We already established I had fresher starter. So one variable didn’t play into the results of the day. Secondly, I was now using consistent flour, rather than whatever I could get at the supermarket along the way. Another variable under control. Third thing: the water had changed. Some of it had been filtered and treated with light, which was how it worked here at Anne’s orchard, and this tasted pretty clear. The water I had used throughout the west had tasted like clay, almost without exception. Some of the dough made at this workshop was made using ‘clear’ water; but some of it had been made a day earlier, which hadn’t been filtered in the same way.
Thus, the quality of water wasn’t necessarily part of the solution here. Nonethless, if I was going to solve problems, understanding all the variables was essential - it was a large list, and getting larger and more complex as I went along. Changes in water quality were still a potential contributor. So I filled all my tanks with this clear water. I had about 60 litres all up, so this would have to last me until the next time I could load up with good water. I had a trip across the Nullabor, and my next workshop a full two weeks away, near Mildura back in Victoria. So I was most likely to use most of this water before I would make dough again. At least this time, I would have nice water on board to cross the desert!

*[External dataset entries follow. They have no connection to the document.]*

Task: estimate the r2SCAN+rVV10 result for Ni2BiS (Fmm2).
Answer: modulus of rigidity 15 GPa and Young's modulus E 42 GPa

Q: What does r2SCAN+rVV10 give for ordered In0.75Al0.25Sb (P-43m)?
A: The modulus of rigidity is 24 GPa and the Young's modulus E is 63 GPa.

Task: estimate the r2SCAN result for Tm5Rh4Ge10 (P4/mbm).
Answer: modulus of rigidity 55 GPa and Young's modulus E 144 GPa

Task: estimate the r2SCAN+D4 result for NbSe2 (P-6m2).
Answer: modulus of rigidity 24 GPa and Young's modulus E 60 GPa

Q: What does r2SCAN give for PbTi2SnO6 (Amm2)?
A: The modulus of rigidity is 44 GPa and the Young's modulus E is 111 GPa.

Q: What does r2SCAN give for K3Ho(PO4)2 (P2_1/m)?
A: The modulus of rigidity is 36 GPa and the Young's modulus E is 90 GPa.

Task: estimate the r2SCAN result for Co2MnAl (P4/mmm).
Answer: modulus of rigidity 112 GPa and Young's modulus E 276 GPa

Q: What does r2SCAN give for Sc2Sn3O9 (P6_3/mcm)?
A: The modulus of rigidity is 44 GPa and the Young's modulus E is 119 GPa.

Q: What does PBEsol give for Hf4NbN4 (I4/m)?
A: The modulus of rigidity is 150 GPa and the Young's modulus E is 377 GPa.

Q: What does r2SCAN give for ScMgIn (P-62m)?
A: The modulus of rigidity is 44 GPa and the Young's modulus E is 107 GPa.

Q: What does r2SCAN+rVV10 give for CsMg4P3 (R-3m)?
A: The modulus of rigidity is 29 GPa and the Young's modulus E is 72 GPa.

Q: What does r2SCAN give for Ca3LaP3 (P2_13)?
A: The modulus of rigidity is 33 GPa and the Young's modulus E is 82 GPa.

Calculated properties

Calculations on Ce at the In position in corundum-type In2O3 (sublattice concentration 1/12) with DFT (PBEsol) yield a lattice parameter along the a axis of 5.568 Å, a lattice parameter c of 14.64 Å, an average nearest-neighbor distance at the 6-coordinate dopant site of 2.307 Å and a change in cell volume per atom of 2.493 %.

With DFT (PBEsol), we obtain for a (010) film of TiPtSi2 (about 11 Å thick (on the ordered crystal's own axes)) a lattice parameter along the a axis of 4.021 Å, a cell length b of 5.068 Å, an average nearest-neighbor distance ⟨dNN⟩ of 2.496 Å and a vertical height h between the lowest and highest atoms of 9.741 Å.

Computed values

* triclinic NaLiMnI3Br (space group P1, triclinic): r²SCAN bulk modulus B 8 GPa
* trigonal AlIn5Sb6 (space group P31m, trigonal): PBEsol bulk modulus B 43 GPa
* trigonal BaLaAu2Sn2 (space group P-3m1, trigonal): PBEsol bulk modulus B 56 GPa
* Zr2Pt2AlBi (space group I-42d): PET-OMat-S+D3(BJ) (machine-learned potential) bulk modulus B 140 GPa
* monoclinic InGa3Al2P6 (space group C2, monoclinic): PBEsol bulk modulus B 82 GPa
* RuAl12 (space group Im-3): PET-OMat-S (machine-learned potential) bulk modulus B 90 GPa
* LuMnRuSi2 (space group I-4m2): r²SCAN bulk modulus B 151 GPa
* cubic MgZnSc4Se8 (space group F-43m, cubic): PBEsol bulk modulus B 65 GPa
* cubic YNp3H8 (space group Pm-3m, cubic): PBEsol bulk modulus B 84 GPa
* monoclinic Ti9Al4Ga2 (space group Cm, monoclinic): PET-OMat-S (machine-learned potential) bulk modulus B 113 GPa
* monoclinic Mg3ZnCd2Se3Te3 (space group Cm, monoclinic): PET-MAD-S 1.6 (machine-learned potential) bulk modulus B 44 GPa
* monoclinic B4PAs2Sb (space group Cm, monoclinic): PET-MAD-S 1.6 (machine-learned potential) bulk modulus B 134 GPa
r²SCAN gives K2Mg(CO3)2 in R-3m (no spin) a ΔE_f of -2.1 eV per atom.

HSE predicts that LuAlWO₆ (lutetium aluminum tungsten oxide) in P312, #149 has a ΔE_f of -2.9 eV per atom.

r²SCAN gives MnFe₄CoSi₂ (manganese iron cobalt silicide) in R3m, #160 a ΔE_f of -0.2 eV per atom.

r²SCAN predicts that AsCaFe₂N in Cmcm, #63 has a ΔE_f of -0.7 eV per atom.

HSE gives CdBeBr₄ (cadmium beryllium bromide) in P4̄2c, #112 a ΔE_f of -1.1 eV per atom.

r²SCAN gives CuAuSn in I4/mmm a ΔE_f of -0.1 eV per atom.

r²SCAN+rVV10 gives Ge₂MgO₆Pb in C2/c, #15 a ΔE_f of -2.0 eV per atom.

r²SCAN gives Ta₄CoAs (tantalum cobalt arsenide) in I422, #97 a ΔE_f of -0.4 eV per atom.

r²SCAN+rVV10 gives NaScSeTe in P3m1, #156 a ΔE_f of -1.6 eV per atom.

r²SCAN+rVV10 gives Ba₃H₂O₁₀Sn₃ in Pm, #6 a ΔE_f of -2.2 eV per atom.

r²SCAN gives antiperovskite Lu3AlC in Pm-3m a ΔE_f of -0.6 eV per atom.

r²SCAN gives K2MnO2 in Ibam a ΔE_f of -1.6 eV per atom.

r²SCANh predicts that defect chalcopyrite zinc thiogallate has a ΔE_f of -0.9 eV per atom.

r²SCAN predicts that CaReB4 in Cmmm has a ΔE_f of -0.4 eV per atom.

r²SCAN+rVV10 predicts that TlAgHgTeSe in Pnma (no spin) has a ΔE_f of -0.2 eV per atom.

GGA-PBE predicts that lithium perrhenate in R3̄m, #166 has a ΔE_f of -1.9 eV per atom. Measurements on LiReO4 (phase not stated) find a formation enthalpy of -253.4 kcal/mol (298 K).

r²SCAN predicts that YCuTe₂ (yttrium copper telluride) in Pnma, #62 has a ΔE_f of -1.1 eV per atom.

r²SCAN predicts that Mn₂Fe₆C (manganese iron carbide) in Fm3̄m, #225 has a ΔE_f of 0.2 eV per atom.

r²SCAN gives the Li-Lu-Cd compound LiLuCd₂ in Fm3̄m, #225 a ΔE_f of -0.2 eV per atom.

r²SCAN+U predicts that Cu₃Fe₄ScO₁₂ (copper iron scandium oxide) in Im3̄, #204 has a ΔE_f of -1.5 eV per atom.

r²SCAN predicts that As₃GeNb₄ in C2, #5 has a ΔE_f of -0.6 eV per atom.

GGA-PBE predicts that high-temperature barium metasilicate has a ΔE_f of -3.0 eV per atom. As measured, it has a formation enthalpy of -1623.6 kJ/mol (298 K).

DFT-LDA predicts that La₂GaGe₂ (lanthanum gallium germanide) in Cmcm, #63 has a ΔE_f of -0.8 eV per atom.

GGA-PBE predicts that CrFe₂B₂ (chromium iron boride) in P4/mbm, #127 has a ΔE_f of -0.2 eV per atom.

r²SCAN predicts that Rh2PdH5 in P3m1 has a ΔE_f of 0.0 eV per atom.

HSEsol gives Cl₆Fr₂NaSb in P6₃mc, #186 a ΔE_f of -1.6 eV per atom.

r²SCAN predicts that NaScPt2 in Fm-3m has a ΔE_f of -0.8 eV per atom.

r²SCAN predicts that ZnHfF₆ (zinc hafnium fluoride) in R3̄, #148 has a ΔE_f of -3.5 eV per atom.

r²SCAN predicts that KAgBi₂O₄ (potassium silver bismuth oxide) in C2/m, #12 has a ΔE_f of -1.1 eV per atom.

r²SCAN+U predicts that MnInBr₃ (manganese indium bromide) in Pnma, #62 has a ΔE_f of -1.1 eV per atom.

r²SCAN+rVV10 gives Na₂PdAs₂ (sodium palladium arsenide) in Cmcm, #63 a ΔE_f of -0.5 eV per atom.

r²SCAN+D4 gives Li₂YBiI₆ (lithium yttrium bismuth iodide) in Pm, #6 a ΔE_f of -1.2 eV per atom.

Compound  Space group  System  Method  Association energy (Sc_Hf⁰ + V_O²⁺ -> (Sc_Hf–V_O)²⁺, positive = bound) [eV]  Association energy (Sc_Hf¹⁻ + V_O²⁺ -> (Sc_Hf–V_O)¹⁺, positive = bound) [eV]  Association energy (Sc_Hf¹⁻ + V_O¹⁺ -> (Sc_Hf–V_O)⁰, positive = bound) [eV]  Association energy (Sc_Hf¹⁻ + V_O⁰ -> (Sc_Hf–V_O)¹⁻, positive = bound) [eV]  Association energy (Sc_Hf¹⁻ + V_O²⁻ -> (Sc_Hf–V_O)³⁻, positive = bound) [eV]
polar orthorhombic hafnium(IV) oxide  Pca2_1, No. 29  complex formed by the oxygen vacancy and a scandium-for-hafnium substitution (V_O–Sc_Hf)  r2SCAN  0.47  0.77  0.47  0.03  -0.24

(Last Nullabor crossing, the water I drank was ‘whatever was available’, - hadn’t allowed for enough storage capacity on the trailer - local water was often undrinkable. I had since added more water storage.)
I still managed to reserve about 10 litres of clean water for dough in Victoria, so that keeps that variable at bay for a little while!
So at Yirri Grove workshop it was back to Great bread. Since I’ve crossed the border into WA, it’s been Crap bread, Great bread, Crap bread, Mediocre bread, Great bread. The Erratic Bread Syndrome continues.
With two variables removed, another mitigated against, and quite a few more identified, I was actually feeling like I was making forward progress. Onward across the Nullabor one more time. I had the mental strength necessary to do it this time. I was getting used to life on the road. It was making me stronger.